Bringing Learning to Light

The State of California’s Public Interest Energy Research (PIER) Program was developed to support public-interest energy research and development that will help improve the quality of life in that state by bringing environmentally safe, affordable, and reliable energy services and products to the marketplace. The PIER Program is managed by the California Energy Commission, which annually awards as much as $62 million to conduct the most promising public interest energy research by partnering with research, development, and demonstration (RD&D) organizations, including individuals, businesses, utilities, and public or private research institutions.

What follows are findings from the final report for the Integrated Classroom Lighting System (ICLS) Project, which was conducted by Finelite Inc. and directed by the Architectural Energy Corporation.

• Lighting typically represents 20 percent of the total energy use in a K-12 school. By reducing the connected lighting load and giving teachers more control of the lighting system, significant energy savings can be realized while providing a higher quality of light.

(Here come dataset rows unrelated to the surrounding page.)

First-principles data

## bond-breaking step that turns adsorbed CH3CH(CH3)NCHCH3 into adsorbed CH3CH(CH3)NCCH3 plus hydrogen adatom on Ni/Si-terminated NiSi(111)
RPBE//rev-vdW-DF2 results
reaction barrier measured from the adsorbed reactant: 0.51 eV
E_TS − E(gas-phase reactant): -0.23 eV

## amorphous GaZnO_x (Ga/Zn = 5/1), O vacancy holding one H (charge 0; as H on metal; the missing O was bonded to 3 Ga and 1 Zn; nearest metals Ga at 1.6 Å, Ga at 1.9 Å, Ga at 2.3 Å, Zn at 2.7 Å and Ga at 3.4 Å)
HSE results
remark: not checked against measurements; a learned potential made the glass
energy of charge state q minus the mean energy of states q−1 and q+1 (q is never stable when positive): 0.69 eV

## decomposition of adsorbed CNH to adsorbed NH and adsorbed atomic carbon on the Cu(111) surface
harmonic transition-state theory on optB88-vdW//rev-vdW-DF2 results
remark: the same calculation in rev-vdW-DF2 missed its lab check on barriers
log10 of the forward rate constant in s⁻¹ at 200 °C: -17.2
log10 of the forward rate constant in s⁻¹ at 300 °C: -12.3
log10 of the forward rate constant in s⁻¹ at 400 °C: -8.8
log10 of the reverse rate constant in s⁻¹ at 300 °C, per site at unit coverages: 6.6

## Nb solute at the Σ11 (332)/[1-10] symmetrical tilt grain boundary of bcc Mo, A = 0.93 nm² per solute
r²SCAN results
remark: only its sign was checked against measurements
Δ(2γ_int) per solute atom in the Rice-Wang model, solute at its most stable site on either fracture surface (negative = embrittling): 0.03 eV
change in work of separation per unit area (solute at its most stable site on either fracture surface): 0.01 J/m²

## gaseous SiF(NHMe), name: fluoro(methylamido)silicon
ωB97M-V//ωB97X-D3(BJ) results
remark: not checked against measurements
vertical ionisation energy (VIE): 9.54 eV
adiabatic ionization energy: 9.11 eV

## amorphous InGaZnO4 of low density (5.53 g/cm³), metal with a share of the trapped electrons at interstitial H (charge -1; with two electrons trapped on metals)
LAK ΔSCF on r2SCAN geometries results
remark: not checked against measurements; a learned potential made the glass; without the cell's charged background, about 0.2 eV higher per unit of positive charge; most sites may ionize in a larger cell; some sites include a lasting rearrangement of the glass; most sites are probably less stable than at charge +1
average Zn 2p binding energy shift for 8 sites occupied by Zn, with respect to the Zn average in the defect-free film: -0.27 eV
lowest shift in Zn 2p core-electron binding energy (ΔCEBE) among 8 zinc sites, measured from the zinc mean in the defect-free film: -0.62 eV
highest Zn 2p core-level shift among 8 Zn sites, relative to the mean Zn 2p binding energy of the defect-free film: -0.03 eV

## neutral loss of SiCl3 on electron ionization of gaseous In(SiCl3)Cl2 (products: InCl2⁺ + SiCl3 + 2 e⁻)
ωB97M-V//ωB97X-D3(BJ) results
remark: not checked against measurements
thermochemical reaction threshold ΔE(0 K): 10.66 eV

## aqueous-phase deprotonation reaction [Ru(NH3)4(H2O)2]²⁺ → [Ru(NH3)4(OH)(H2O)]⁺ + H⁺
PBE0-D3(BJ)/SMD//B3LYP-D4 with no outer waters and a literature proton hydration energy results
remark: the same calculation in ωB97M-V/SMD missed its lab check; the method's mean absolute error on like measurements is 4.1 log units
pKa value at 25 °C: 16.0

## Si(110)/SiO2 interface, Si dangling bond (backed by three Si, a centre of the Pb family) with added F near the interface, Si side of interface 2, d = 0.8 Å
HISS results
remark: one site in one model; the site was built around H, so may be tight; a lower structure may be missing; not checked against measurements
binding energy E_b referenced to an isolated F atom, positive for a bound state, with the defect charge unchanged at 0: 5.46 eV
E_bind (isolated F atom reference, E_F = E_VBM(Si), > 0 if bound): 5.22 eV
binding energy relative to an isolated F atom with the Fermi level at Si midgap (positive = bound): 5.46 eV
E_bind (isolated F atom reference, E_F = E_CBM(Si), > 0 if bound): 5.46 eV

## (0001) surface of wurtzite CoO bearing 5.7 bridging OH groups per square nanometre, representing cobalt native oxide, full inhibitor layer of butanethiol (bound by BuSH + OH* → C4H9S* + H2O), 1.40 nm² supercell, coverage of 5.7 molecules/nm²
r2SCAN+rVV10 results
highest occupied level of the slab relative to vacuum: -3.96 eV
LUMO energy of the slab relative to the vacuum level: -2.97 eV

## a free-standing (112) film of 8 cation layers cut from tetragonal (P42/nmc) HfO2, indexed on a 3.6 × 3.6 × 5.2 Å cell, with 1 × (3 O replaced by 2 N) on each face per 36 Å² cell
r2SCAN+rVV10 results
remark: not checked against measurements
parent bulk phase energy with the monoclinic (P21/c) bulk set to zero: 127.8 meV per cation

## the reaction SiHN(C(CH3)(NCH3))(CH3)* → SiN(C(CH3)(NCH3))(CH3)* + H* on Ru(10-11)
harmonic transition-state theory on RPBE//rev-vdW-DF2 results
remark: no saddle, as the path falls straight to the products
log10 of the forward rate constant in s⁻¹ at 200 °C: 8.2
log10 of the forward rate constant in s⁻¹ at 300 °C: 9.0
log10 of the forward rate constant in s⁻¹ at 400 °C: 9.7
log10 of the reverse rate constant in s⁻¹ at 300 °C, per site at unit coverages: 4.8

## BF3 on Rh(211)
rev-vdW-DF2 results
change in zero-point vibrational energy (ZPVE) upon adsorption: 0.01 eV
net adsorbate charge (Bader partitioning of the electron density): -0.07 e
adsorption-induced work function change at a coverage of one adsorbate per 1.07 nm²: -0.11 eV
maximum harmonic vibrational wavenumber of the adsorbate: 1399 cm⁻¹

## third transition state in the aqueous cleavage of the Si-N bond of Si(NH2)3-NHBH2 (a cluster model of SiBN) by acid hydrolysis with H3O⁺, 3 further explicit waters, etchant at 1 mol/L, associative path; at this point: Si-O forms and 2 H transfers
B3LYP-D4/C-PCM results
distance between the central Si and the leaving N: 1.811 angstrom
imaginary frequency (absolute value): 1031 cm⁻¹
length of the forming Si–O bond: 1.959 angstrom
entering group–reaction centre–leaving group angle: 172 degrees

## amorphous SiO2 slab bearing 4.1 OH per square nanometer of surface, band of the C-H stretch of CH3 bonded to N (2 modes per cell) at the reacting site before the step O-H* + O-SiMe2(NMe2)* → (O)2SiMe2* + HNMe2 (earlier: SiMe2(NMe2)2 binds at O-H and loses NMe2 as HNMe2), A_cell = 1.5 nm²
r2SCAN+rVV10 results
remark: such values missed their lab check in r2SCAN+rVV10; one small patch, and a learned potential made the glass
harmonic wavenumber of the lowest mode in the band: 3046 cm⁻¹
ω_harm (highest mode of the band): 3056 cm⁻¹

## wurtzite cadmium(II) selenide (P63mc), boron at an interstitial site
HSE06 + a hydrogenic model with r2SCAN's band mass results
remark: a lower state may be missing; spin-orbit coupling matters here, and is left out; this method missed its lab check
trap level E_t − E_v (0/+1): 1.57 eV
trap depth E_c − E_t (0/+1): 0.02 eV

Q: What does TM give for Al5As3Sb2 (Imm2) (+2% biaxial strain in the (001) plane)?
A: The computed lowest direct band-gap energy E_dir is 0.716 eV.

Task: estimate the LDA+SOC result for tetragonal AuTi3 (P4/mmm) ((001) in-plane biaxial strain of +2%, no out-of-plane cell relaxation).
Answer: DOS within ~0.2 eV of E_F 1.093 states/eV per atom and mean magnitude of the group velocity on the Fermi surface 1.907 10⁵ m/s

Task: estimate the SG4 result for CdHgIn2F10 (P-1) (remark: doubtful).
Answer: directionally averaged hole effective mass (harmonic mean) 5.221 m₀

Q: What does MACE-MPA-0 (machine-learned potential) give for monoclinic Ga3Hg3SbAs2Te3 (Cm)?
A: The bulk elastic modulus is 41 GPa.

Task: estimate the DFT-PBEsol result for orthorhombic ordered In0.5Al0.5N (Pmc21) ((010) in-plane biaxial strain of -2.4%, no out-of-plane cell relaxation).
Answer: strain energy per atom 18.84 meV/atom and average in-plane stress (tensile positive) -10.23 GPa

Task: estimate the DFT-r2SCAN result for FeHfF6 (R-3m).
Answer: net magnetic moment μ 0.50 Bohr magnetons per atom

Task: estimate the DFT-r2SCAN result for Sc3InN4 (Pm-3m).
Answer: length of lattice vector a 4.554 Å, mass per unit volume 5.376 g/cm³, avg. NN distance r_NN 2.277 Å, smallest first-neighbour distance of nitrogen 2.277 Å and longest N bond length in the first coordination shell 2.277 Å

Q: What does DFT-r2SCAN give for tetragonal Cu2MgCa3 (P4/mmm)?
A: The length of lattice vector a is 3.558 Å, the c lattice constant is 11.88 Å, the mass per unit volume is 3.000 g/cm³, the avg. NN distance r_NN is 3.128 Å, the smallest first-neighbour distance of calcium is 3.044 Å and the longest Ca bond length in the first coordination shell is 3.084 Å.

Q: What does DFT-HSE06 give for MgZr3 (P-6m2) (remark: without LO-TO splitting)?
A: The maximum zone-center phonon frequency (no LO-TO splitting) is 229 cm-1.

Task: estimate the HISS result for In2Al2PAs3 (R3m).
Answer: computed lowest direct band-gap energy E_dir 2.004 eV

Task: estimate the DFT-r2SCAN result for Mg2Cd3S5 (R3m) (+0.75% biaxial strain in the (0001) plane) (remark: without LO-TO splitting).
Answer: maximum zone-center phonon frequency (no LO-TO splitting) 389 cm-1

Q: What does MACE-MPA-0 (machine-learned potential) give for orthorhombic PtPdNa2P2S8 (Fmmm)?
A: The transverse wave speed c_T in a polycrystalline solid is 1.945 km s⁻¹ and the θ_D^el is 223.0 K.

Task: estimate the DFT-HSE06 result for Ba2LaTaO6 (C2/m) (at 10 GPa) (remark: without LO-TO splitting).
Answer: maximum zone-center phonon frequency (no LO-TO splitting) 848 cm-1

Q: What does DFT-HSE06 give for monoclinic ordered ZnGeP1.5Sb0.5 (C2) (-3.6% [010] uniaxial strain)?
A: The computed lowest direct band-gap energy E_dir is 1.351 eV, the strain energy per atom is 7.427 meV/atom and the tension-positive uniaxial stress is -2.904 GPa.

Task: estimate the DFT-PBEsol result for orthorhombic Al3NPAs (Imm2).
Answer: conduction-band effective mass 0.16 m₀

Q: What does SevenNet-0 (machine-learned potential) give for In3TiAl2Sb6 (Pmm2)?
A: The minimum optical phonon frequency ω_min at the Γ point (imaginary modes negative) is 29.10 cm-1.

Q: What does PET-OMAD-S (machine-learned potential) give for RbMgInBr6 (P312) (remark: without LO-TO splitting)?
A: The maximum zone-center phonon frequency (no LO-TO splitting) is 254 cm-1.

Q: What does RPA@r²SCAN give for rhombohedral CdCaPH (R-3m)?
A: The ΔH_f is -0.64 eV/atom.

Task: estimate the DFT-HSE06 result for tetragonal Al3Cu2Ti (P4/mmm).
Answer: DOS within ~0.2 eV of E_F 0.259 states/eV per atom

Task: estimate the optB88-vdW result for Li2Ba2SbBi (P-6m2).
Answer: cell volume per atom 32.6 Å3/atom

Task: estimate the DFT (LDA) result for cubic AlCu (Pm-3m) (under biaxial strain of +1.6% in the (001) plane).
Answer: minimum optical phonon frequency ω_min at the Γ point (imaginary modes negative) 254.1 cm-1

Q: What does Stillinger-Weber (force field) give for wurtzite CdS (P63mc) (-2.25% strain along the [1-100] axis, no transverse cell relaxation)?
A: The minimum optical phonon frequency ω_min at the Γ point (imaginary modes negative) is 96.82 cm-1.

Q: What does r²SCAN+rVV10 give for tetragonal SnMoTi2 (P4/mmm)?
A: The cell volume per atom is 17.2 Å3/atom.

Task: estimate the DFT (LDA) result for Cu2HfP2 (P-3m1) (remark: without LO-TO splitting).
Answer: maximum zone-center phonon frequency (no LO-TO splitting) 373 cm-1

Q: What does GW (G0W0 from r²SCAN) give for trigonal Ni3Ti2ZrSi3 (P3m1)?
A: The computed lowest direct band-gap energy E_dir is 1.530 eV.

Task: estimate the rVV10 result for rhombohedral Sn2ZrS6 (R-3) (remark: without LO-TO splitting).
Answer: maximum zone-center phonon frequency (no LO-TO splitting) 306 cm-1

Task: estimate the DFT-HSE06 result for tetragonal Cd2K3Cl7 (I4/mmm).
Answer: computed lowest direct band-gap energy E_dir 4.424 eV

Task: estimate the PET-OMat-S (machine-learned potential) result for tetragonal AlZn3Sr (I4mm).
Answer: minimum optical phonon frequency ω_min at the Γ point (imaginary modes negative) 54.63 cm-1

Q: What does rVV10 give for hexagonal W2N3?
A: The length of lattice vector a is 2.934 Å, the c lattice constant is 15.49 Å, the mass per unit volume is 11.78 g/cm³ and the avg. NN distance r_NN is 2.073 Å.
When it is measured, a = 2.89, c = 15.286 Å.

Q: What does HSE12 give for hexagonal SnSe (P63mc) (with the lattice vectors of GeSe)?
A: The computed VBM–CBM gap is 0.00 eV.
Measurements on unstrained SnSe (orthorhombic distorted rock salt) find a band gap of 0.9 eV (300 K, indirect).

Task: estimate the r²SCAN+D3(BJ) result for tetragonal ScBaGeF (P4/nmm).
Answer: computed VBM–CBM gap 0.92 eV

Task: estimate the DFT (LDA) result for trigonal VSSe (P3m1) (with the lattice vectors of HfSSe).
Answer: computed VBM–CBM gap 0.00 eV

Simulation summary

* Ta4WRu, film with its surfaces parallel to the (110) planes, t ≈ 9 Å, outermost Ru atoms replaced with Co: HSE12s theoretical VBM–CBM gap 0.00 eV
* Al4TiGeO10 (space group Amm2), neutral Ti-on-Al antisite (site 2 of 2), 48-atom cell: PBEsol theoretical widest DOS gap near the Fermi level EF 3.250 eV, theoretical ε(lowest unoccupied) − ε(highest occupied) 0.000 eV
* Rb2SiH5F (100) surface (space group I4mm), thickness t = 8.6 Å: HSEsol electron affinity (EA) 1.45 eV
* Ti2W2Ru6CoNi5 (space group I-42m): r2SCAN V/N 12.8 Å3/atom
* ZnWN2 (space group P63mc), Si on the N site (6-fold site), 25% Si substitution: rSCAN DOS within ~0.4 eV of EF 0.322 states/eV per atom
* InAlS3 (space group R3c): PBEsol V/N 19.2 Å3/atom
* FePd7 (space group Fm-3m), Ni on the Fe site, 1-in-4 replacement: LDA DOS within ~0.4 eV of EF 1.347 states/eV per atom, near-EF spin polarization -24.99 %, total magnetic moment per cell 19.42 Bohr magnetons, largest atomic spin magnetic moment 3.301 Bohr magnetons
* ZrPt2Se5Te (space group Cm), two-dimensional structure, N = 2 layers: optB88-vdW (remark: doubtful) ionization potential (IP) 5.10 eV
* SnAs (10-10) surface (space group P63/mmc), thickness t = 6.9 Å: r2SCAN+D3(BJ) work function Φ 4.82 eV
* InGa4PAs4 (11-20) surface (space group R3m), thickness t = 6.0 Å: PET-OMat-S+D3(BJ) (machine-learned potential) surface energy γ 0.79 J m-2
* Ni2B (110) surface (space group Fm-3m), thickness t = 8.5 Å: HSE06 DOS within ~0.2 eV of EF 0.186 states/eV per atom
* Ti2Cu3Si (space group P63/mmc), (10-10) surface, 12.6 Å film: PBEsol DOS within ~0.2 eV of EF 0.681 states/eV per atom, near-EF spin polarization 12.51 %, largest atomic spin magnetic moment 0.982 Bohr magnetons
* K4SnO4 (space group P-1), Sr on the K site (site 4 of 4), 1-in-16 replacement: r2SCAN energy of substitution -0.94 eV
* wurtzite ZnSe, Be on the Zn site, 1-in-24 replacement: MACE-MPA-0+D3(BJ) (machine-learned potential) energy of substitution -0.04 eV
* Co2CuAgAl4 (space group C222): MACE-MPA-0 (machine-learned potential) transverse acoustic velocity vT in polycrystalline form 3.153 km/s, elastic Debye temperature θD 444.7 K
* HfTaB4 (11-20) surface (space group P6/mmm), thickness t = 4.7 Å: r2SCAN+SOC work function Φ 4.73 eV
* MgCd5Te6 (space group P-4m2), neutral antisite Mg on the Cd sublattice (site 1 of 3), 24-atom supercell, referenced to the pure elements: HSE06 (remark: doubtful: it includes the strain energy of another functional's geometry) formation energy -0.89 eV
* Rh4Cu (space group I4/m): HSE06 DOS within ~0.2 eV of EF 0.822 states/eV per atom
* MnNi3 (0001) surface (space group R-3m), thickness t = 10.1 Å: HSE06 (remark: doubtful: it includes the strain energy of another functional's geometry) surface energy γ 1.65 J m-2
* Ag5Al6 (space group C2/m), Ge on the Al site (next to 2 Ag and 10 Al), 1-in-18 replacement: r2SCAN unit cell dimension a 9.299 Å, lattice constant b 2.881 Å, cell length c 13.54 Å, mean dopant-site bond length (CN = 12) 2.879 Å, relative change in volume per atom 0.393 %
* YCuO3 (space group Pnma), Ba on the Y site, 1-in-8 replacement: HSE06 theoretical widest DOS gap near the Fermi level EF 0.948 eV, theoretical ε(lowest unoccupied) − ε(highest occupied) 0.309 eV, total magnetic moment per cell 1 Bohr magnetons, largest atomic spin magnetic moment 0.231 Bohr magnetons
* Sc4CdZnO8 (space group F-43m), neutral H in an interstitial position, 28 atoms/cell: r2SCAN maximum displacement of a host atom from its unrelaxed position 0.927 Å
* Co7Ga (space group Fm-3m), Al on the Ga site, 1-in-4 replacement: r2SCAN+rVV10 DOS within ~0.4 eV of EF 0.759 states/eV per atom, near-EF spin polarization -64.02 %, total magnetic moment per cell 47.35 Bohr magnetons, largest atomic spin magnetic moment 1.915 Bohr magnetons
* RbSb (space group P212121): vdW-DF-cx (remark: doubtful: it includes the strain energy of another functional's geometry) formation energy -0.53 eV atom⁻¹ [experiment: formation enthalpy -100 kJ/mol, or -0.5182 eV/atom (298.15 K, National Bureau of Standards selected value)]
* LaW2Si2C (space group P4/mmm), Al on the Si site, 1-in-8 replacement: MS0 DOS within ~0.4 eV of EF 0.433 states/eV per atom
* Nb4MoGe3 (space group I4/mcm), (101) surface, 9.0 Å film: PBEsol work function Φ 4.19 eV
* BaSr5Mg4 (space group P4/mmm): r2SCAN unit cell dimension a 4.213 Å, cell length c 23.53 Å
* NbTi2C3 (space group P-3m1), (10-10) surface, 13.3 Å film: r2SCAN surface energy γ 3.79 J m-2
* MgZn2CdSSeTe2 (space group P1): HSE06 alloy formation enthalpy from the P-4 parent compounds Zn2Cd2SSeTe2 and Mg2Zn2SSeTe2 -0.527 meV atom⁻¹
* B3N2P (space group I-4m2): HISS theoretical VBM–CBM gap 2.78 eV
* C2N2H5Cl (space group Cmc21), sheet, 3 layers: HSE06+D3 (remark: doubtful) ionization potential (IP) 8.34 eV
* CoPtSi (space group P4/nmm): r2SCAN unit cell dimension a 3.574 Å, cell length c 5.910 Å, mass density 12.41 g cm⁻³, average nearest-neighbour interatomic distance 2.297 Å, average bond length from Co to its 12 closest atoms 2.529 Å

Simulation summary

revPBE run on Heusler Co2TiAl finished: magnetic moment = 0.2 μ_B/atom; vs experiment: saturation moment per atom = 0.185 μB (L2_1 Heusler)
r²SCAN0 run on cassiterite (SnO2) finished: cell volume per atom = 12 Å3/atom; vs experiment: volume = 11.92 Å³/atom (diffraction)
rev-vdW-DF2 run on monoclinic NiWO4 (remark: without LO-TO splitting) finished: highest-frequency Γ mode without LO–TO splitting = 822 cm⁻¹; vs experiment: highest zone-centre phonon = 891 cm⁻¹ (wolframite, monoclinic, powder, Raman)
PBE0 run on palmierite-type Ba3V2O8 finished: cell volume per atom = 16 Å3/atom; vs experiment: volume = 15.79 Å³/atom (diffraction)
r²SCAN+D3 run on monoclinic Ga4SnS7 in Pc, monoclinic finished: cell volume per atom = 23 Å3/atom; vs experiment: volume = 22.91 Å³/atom (293 K, diffraction)
LDA run on A15 V3Sn finished: magnetic moment = 0.0 μ_B/atom
vdW-DF3-opt2 run on spinel CdCr2Se4 in Fd-3m, cubic finished: vL = 4.29 km s⁻¹, transverse sound velocity vt = 2.07 km s⁻¹, Debye temperature = 244 K; vs experiment: Debye temperature = 360 K (spinel, 90 K)
optB86b-vdW run on zabuyelite (Li2CO3) in C2/c, monoclinic finished: cell volume per atom = 10 Å3/atom; vs experiment: volume = 9.73 Å³/atom (diffraction)
PBE run on rocksalt EuSe in Fm-3m, cubic finished: isotropic modulus of rigidity = 31.8 GPa, Young's modulus of a randomly oriented polycrystal = 76.6 GPa, Poisson coefficient ν in the isotropic approximation = 0.206, elastic stiffness constant C11 = 113 GPa, elastic stiffness constant C12 = 8.6 GPa, elastic stiffness constant C13 = 8.6 GPa; vs experiment: C11 = 116 GPa (cubic, 77 K), C12 = 12 GPa (cubic, 77 K)
vdW-DF-cx run on monoclinic InNbO4 in P2/c, monoclinic finished: isotropic modulus of rigidity = 63.8 GPa, Young's modulus of a randomly oriented polycrystal = 170 GPa, Poisson coefficient ν in the isotropic approximation = 0.334, elastic stiffness constant C11 = 249 GPa, elastic stiffness constant C12 = 145 GPa, elastic stiffness constant C13 = 144 GPa
HSEsol run on monoclinic Cs3Nb2AsSe11 in Cc, monoclinic finished: ΔEf = -0.9 eV per atom
G0W0 from r²SCAN run on 2H-SnS2 in P-3m1, on the r2SCAN+rVV10 structure finished: computed VBM–CBM gap = 2.6 eV; vs experiment: band gap = 2.3 eV (hexagonal)
rev-vdW-DF2 run on cubic HgCr2Se4 in Fd-3m, cubic finished: magnetic moment = 0.9 μ_B/atom; vs experiment: net moment = 0.857 μB/atom (give or take 0.1, at 2 K, by magnetometry, on a single crystal)
PBEsol+U run on rock-salt TmTe in Fm-3m, 4f electrons in the valence finished: ΔEf = -1.6 eV per atom
r²SCANh run on tetragonal BiOCl in P4/nmm, tetragonal finished: top Γ-point phonon frequency ν_max with the long-range dipole-dipole (LO-TO) correction = 552 cm⁻¹
r²SCAN run on colquiriite LiCaAlF6 finished: cell length a = 4.984 Å, unit-cell parameter c = 9.651 Å; vs experiment: a = 5.02, c = 9.67 Å (colquiriite)
r²SCAN with independent particles and HSE06's gap, where absorption reaches 1 per μm run on tetragonal CdSiP2 in I-42d, tetragonal, structure relaxed at the r²SCAN level finished: computed optical bandgap = 2.69 eV; vs experiment: band gap = 2.2 eV
BLYP run on hexagonal TbInO3 in P63cm, hexagonal finished: cell volume per atom = 15 Å3/atom; vs experiment: volume = 14.14 Å³/atom (273 K, diffraction)
vdW-DF3-opt2 run on cubic perovskite CaTiO3 finished: cell volume per atom = 11 Å3/atom; vs experiment: CaTiO3 (Pnma): volume = 11.17 Å³/atom (diffraction)
revPBE run on tetragonal Na3MoO4Cl in P4/nmm, tetragonal finished: cell volume per atom = 18 Å3/atom; vs experiment: volume = 16.66 Å³/atom (296 K, diffraction)
OFR2 run on rhombohedral TiF3 in R-3c finished: cell volume per atom = 13 Å3/atom; vs experiment: volume = 14.53 Å³/atom (diffraction)
r²SCAN+rVV10 run on hcp Cd in P63/mmc, hexagonal finished: elastic stiffness constant C33 = 47.5 GPa, elastic stiffness constant C44 = 19.4 GPa, elastic stiffness constant C66 = 42.8 GPa; vs experiment: C33 = 50.9 GPa, C44 = 18.5 GPa (hexagonal, single crystal, 293 K, isothermal), C66 = 37.5 GPa (hexagonal, single crystal, 298 K)
LAK run on fcc YH2 finished: cell length a = 5.254 Å; vs experiment: a = 5.208 Å (fluorite, 298 K)
HSE06+D3 run on B2 YRh finished: magnetic moment = 0.0 μ_B/atom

• Lighting in classrooms may potentially impact the rate of learning. Lighting whiteboards, teaching walls, students’ and teachers’ desks, and teachers’ faces is fundamental to the learning process.

• Building schools requires coordination between school administrators and teachers, and their architects, engineers, construction managers, and contractors. Making these parties aware that it is time to change from old, out-of-date lighting systems to new, more effective ones is a major challenge.

• Installing improved, up-to-date lighting systems is a cost-effective way to spend school construction dollars. Nevertheless, many decision-makers believe they cannot afford quality indirect lighting because they rely on inaccurate or out-of-date cost estimates or advice.

• New, energy-efficient indirect lighting systems can reduce lighting loads by almost 20 percent. Cutting energy waste in classroom lighting reduces operating expenses for the school.

• The current building boom in schools creates an opportunity to ensure that effective classroom lighting systems are installed. However, since classrooms do not go through regular updates or remodels, missing this window of opportunity means up to a 30- to 40-year wait for the next chance to improve a particular school’s classroom lighting.

• New methods of learning and other factors affect the way classrooms should be lighted. These changes mean that old, proven ways to light classrooms are obsolete.